**PROBLEM DETAILS**:
Of the material below, the lines to be retyped are those from the line containing "20.9 A^3/atom | - |" through the line containing "states/eV per atom | - |", inclusive; reproduce them exactly.
▬▬▬▬▬▬▬▬▬▬
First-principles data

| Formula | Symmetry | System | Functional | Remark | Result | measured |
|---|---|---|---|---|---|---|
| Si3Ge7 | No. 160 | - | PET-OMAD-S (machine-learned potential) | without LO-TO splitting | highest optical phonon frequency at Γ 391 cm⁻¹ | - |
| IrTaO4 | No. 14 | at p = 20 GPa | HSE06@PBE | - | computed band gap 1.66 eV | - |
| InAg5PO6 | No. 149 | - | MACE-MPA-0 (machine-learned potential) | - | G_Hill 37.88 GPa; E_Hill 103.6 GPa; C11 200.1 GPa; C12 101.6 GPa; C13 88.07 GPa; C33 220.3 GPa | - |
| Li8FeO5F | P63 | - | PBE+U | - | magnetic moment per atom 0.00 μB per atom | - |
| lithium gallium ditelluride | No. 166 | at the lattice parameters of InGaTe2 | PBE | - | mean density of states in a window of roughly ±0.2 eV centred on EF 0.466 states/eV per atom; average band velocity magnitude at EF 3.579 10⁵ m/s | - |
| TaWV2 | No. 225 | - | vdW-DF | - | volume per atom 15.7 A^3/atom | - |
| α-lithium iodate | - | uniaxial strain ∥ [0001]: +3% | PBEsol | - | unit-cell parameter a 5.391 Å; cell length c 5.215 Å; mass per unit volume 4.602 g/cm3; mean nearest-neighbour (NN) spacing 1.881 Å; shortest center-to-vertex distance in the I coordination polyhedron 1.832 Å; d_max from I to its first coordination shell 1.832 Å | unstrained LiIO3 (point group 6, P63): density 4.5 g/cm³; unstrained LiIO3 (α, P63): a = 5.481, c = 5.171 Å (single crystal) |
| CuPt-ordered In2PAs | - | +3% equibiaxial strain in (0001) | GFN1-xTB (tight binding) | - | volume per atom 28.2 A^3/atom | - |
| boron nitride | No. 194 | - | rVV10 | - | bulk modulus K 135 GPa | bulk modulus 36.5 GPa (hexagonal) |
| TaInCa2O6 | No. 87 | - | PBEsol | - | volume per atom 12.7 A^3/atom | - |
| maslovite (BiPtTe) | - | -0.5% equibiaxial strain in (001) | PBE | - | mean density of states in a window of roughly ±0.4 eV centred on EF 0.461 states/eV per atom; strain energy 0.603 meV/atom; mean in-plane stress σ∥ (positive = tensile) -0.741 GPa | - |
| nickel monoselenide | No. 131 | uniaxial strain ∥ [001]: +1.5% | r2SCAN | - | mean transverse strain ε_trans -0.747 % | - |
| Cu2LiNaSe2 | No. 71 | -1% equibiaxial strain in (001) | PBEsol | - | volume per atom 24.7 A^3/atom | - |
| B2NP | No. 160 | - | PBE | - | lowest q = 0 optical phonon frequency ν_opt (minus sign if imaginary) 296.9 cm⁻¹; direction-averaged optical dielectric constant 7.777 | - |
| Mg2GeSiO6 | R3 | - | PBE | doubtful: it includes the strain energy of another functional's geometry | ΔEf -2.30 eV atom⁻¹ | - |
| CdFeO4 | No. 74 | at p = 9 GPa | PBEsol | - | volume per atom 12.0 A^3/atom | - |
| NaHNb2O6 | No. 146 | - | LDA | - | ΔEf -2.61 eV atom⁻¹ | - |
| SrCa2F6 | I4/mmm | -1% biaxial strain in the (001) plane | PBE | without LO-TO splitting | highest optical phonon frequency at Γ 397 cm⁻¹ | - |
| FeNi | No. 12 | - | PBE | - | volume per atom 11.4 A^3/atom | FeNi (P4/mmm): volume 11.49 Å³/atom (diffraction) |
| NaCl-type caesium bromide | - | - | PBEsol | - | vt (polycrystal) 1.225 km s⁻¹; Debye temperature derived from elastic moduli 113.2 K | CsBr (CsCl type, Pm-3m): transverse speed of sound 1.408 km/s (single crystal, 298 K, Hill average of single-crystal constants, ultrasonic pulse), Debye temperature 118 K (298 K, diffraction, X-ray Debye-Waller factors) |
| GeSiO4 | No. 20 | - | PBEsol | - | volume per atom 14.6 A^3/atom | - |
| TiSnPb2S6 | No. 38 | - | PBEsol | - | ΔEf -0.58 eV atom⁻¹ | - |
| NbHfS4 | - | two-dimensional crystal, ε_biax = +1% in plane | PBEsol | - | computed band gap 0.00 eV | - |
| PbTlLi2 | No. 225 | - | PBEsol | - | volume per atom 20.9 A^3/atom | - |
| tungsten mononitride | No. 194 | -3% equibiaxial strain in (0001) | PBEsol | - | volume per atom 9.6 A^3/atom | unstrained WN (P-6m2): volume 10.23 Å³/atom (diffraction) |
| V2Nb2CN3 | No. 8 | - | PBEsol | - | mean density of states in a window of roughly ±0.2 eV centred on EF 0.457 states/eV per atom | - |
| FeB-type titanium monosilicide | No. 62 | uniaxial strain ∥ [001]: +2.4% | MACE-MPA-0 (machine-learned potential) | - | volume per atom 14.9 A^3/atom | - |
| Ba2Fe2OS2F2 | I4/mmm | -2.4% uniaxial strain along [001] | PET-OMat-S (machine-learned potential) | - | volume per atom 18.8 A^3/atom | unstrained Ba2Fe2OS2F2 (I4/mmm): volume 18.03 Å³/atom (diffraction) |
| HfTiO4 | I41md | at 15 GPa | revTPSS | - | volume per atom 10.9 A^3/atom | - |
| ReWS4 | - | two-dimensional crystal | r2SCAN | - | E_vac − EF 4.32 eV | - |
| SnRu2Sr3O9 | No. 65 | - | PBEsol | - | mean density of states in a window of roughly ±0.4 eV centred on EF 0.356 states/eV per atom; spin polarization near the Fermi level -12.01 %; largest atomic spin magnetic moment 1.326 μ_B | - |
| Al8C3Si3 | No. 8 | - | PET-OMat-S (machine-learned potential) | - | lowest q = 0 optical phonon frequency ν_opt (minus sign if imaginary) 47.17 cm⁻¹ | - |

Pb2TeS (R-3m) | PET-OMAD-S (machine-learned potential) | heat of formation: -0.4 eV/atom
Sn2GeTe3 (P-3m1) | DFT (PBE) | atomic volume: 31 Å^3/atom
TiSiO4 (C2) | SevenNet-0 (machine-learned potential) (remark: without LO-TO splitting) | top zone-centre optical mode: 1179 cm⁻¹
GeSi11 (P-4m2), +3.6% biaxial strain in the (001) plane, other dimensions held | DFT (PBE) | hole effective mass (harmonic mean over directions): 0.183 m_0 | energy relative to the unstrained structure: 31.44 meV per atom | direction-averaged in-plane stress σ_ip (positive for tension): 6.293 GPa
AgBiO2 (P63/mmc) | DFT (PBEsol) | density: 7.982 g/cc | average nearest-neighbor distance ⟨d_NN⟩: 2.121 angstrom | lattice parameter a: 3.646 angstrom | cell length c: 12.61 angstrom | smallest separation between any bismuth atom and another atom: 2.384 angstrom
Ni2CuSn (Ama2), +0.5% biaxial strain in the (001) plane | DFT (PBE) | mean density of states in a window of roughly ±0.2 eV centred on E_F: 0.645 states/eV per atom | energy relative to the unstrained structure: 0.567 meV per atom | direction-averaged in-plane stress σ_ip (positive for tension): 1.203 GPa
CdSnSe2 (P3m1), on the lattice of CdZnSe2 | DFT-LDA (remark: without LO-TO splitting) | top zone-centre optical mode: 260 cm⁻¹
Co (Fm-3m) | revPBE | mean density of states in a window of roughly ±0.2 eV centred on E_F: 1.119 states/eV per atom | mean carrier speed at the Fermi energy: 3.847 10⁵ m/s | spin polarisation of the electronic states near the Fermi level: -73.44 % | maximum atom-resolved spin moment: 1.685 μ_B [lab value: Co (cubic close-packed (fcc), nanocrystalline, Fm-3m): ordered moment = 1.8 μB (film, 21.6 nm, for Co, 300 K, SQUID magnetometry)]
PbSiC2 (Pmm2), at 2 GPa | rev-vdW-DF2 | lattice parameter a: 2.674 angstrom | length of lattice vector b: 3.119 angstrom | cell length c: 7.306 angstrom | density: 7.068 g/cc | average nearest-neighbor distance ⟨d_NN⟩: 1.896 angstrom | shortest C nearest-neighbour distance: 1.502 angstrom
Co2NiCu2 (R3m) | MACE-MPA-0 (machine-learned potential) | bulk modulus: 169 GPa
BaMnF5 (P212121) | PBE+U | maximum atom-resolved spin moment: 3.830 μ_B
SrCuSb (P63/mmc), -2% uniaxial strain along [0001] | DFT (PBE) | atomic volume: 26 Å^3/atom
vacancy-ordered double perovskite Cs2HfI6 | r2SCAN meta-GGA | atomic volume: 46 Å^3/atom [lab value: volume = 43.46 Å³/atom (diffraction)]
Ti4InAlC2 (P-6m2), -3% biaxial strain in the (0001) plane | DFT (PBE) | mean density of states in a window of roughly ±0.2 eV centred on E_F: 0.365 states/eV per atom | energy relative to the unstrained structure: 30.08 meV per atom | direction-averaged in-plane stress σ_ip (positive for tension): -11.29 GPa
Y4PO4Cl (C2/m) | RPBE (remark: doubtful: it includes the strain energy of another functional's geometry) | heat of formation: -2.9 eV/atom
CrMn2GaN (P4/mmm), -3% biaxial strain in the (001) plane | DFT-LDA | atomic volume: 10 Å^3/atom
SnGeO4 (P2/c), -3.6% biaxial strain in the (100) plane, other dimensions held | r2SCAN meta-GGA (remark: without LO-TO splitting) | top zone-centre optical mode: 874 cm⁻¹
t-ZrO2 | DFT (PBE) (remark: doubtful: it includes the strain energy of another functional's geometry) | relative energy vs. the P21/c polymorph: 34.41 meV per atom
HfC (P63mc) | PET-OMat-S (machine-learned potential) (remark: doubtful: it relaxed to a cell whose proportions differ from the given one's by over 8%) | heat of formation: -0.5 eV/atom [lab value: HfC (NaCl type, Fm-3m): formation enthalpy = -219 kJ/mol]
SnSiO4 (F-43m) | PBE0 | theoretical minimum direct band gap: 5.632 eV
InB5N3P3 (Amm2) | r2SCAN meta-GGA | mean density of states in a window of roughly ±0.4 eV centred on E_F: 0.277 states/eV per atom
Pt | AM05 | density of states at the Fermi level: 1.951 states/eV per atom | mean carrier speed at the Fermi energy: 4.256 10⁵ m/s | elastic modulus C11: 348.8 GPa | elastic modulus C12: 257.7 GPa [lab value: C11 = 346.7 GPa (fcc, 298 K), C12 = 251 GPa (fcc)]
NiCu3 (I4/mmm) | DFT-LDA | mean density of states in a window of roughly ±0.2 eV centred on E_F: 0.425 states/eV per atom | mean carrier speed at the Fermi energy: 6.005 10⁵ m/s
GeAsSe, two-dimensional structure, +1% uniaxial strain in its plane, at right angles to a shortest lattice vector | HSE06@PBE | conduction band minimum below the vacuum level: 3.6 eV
▬▬▬▬▬▬▬▬▬▬
**YOUR SOLUTION**:
| PbTlLi2 | No. 225 | - | PBEsol | - | volume per atom 20.9 A^3/atom | - |
| tungsten mononitride | No. 194 | -3% equibiaxial strain in (0001) | PBEsol | - | volume per atom 9.6 A^3/atom | unstrained WN (P-6m2): volume 10.23 Å³/atom (diffraction) |
| V2Nb2CN3 | No. 8 | - | PBEsol | - | mean density of states in a window of roughly ±0.2 eV centred on EF 0.457 states/eV per atom | - |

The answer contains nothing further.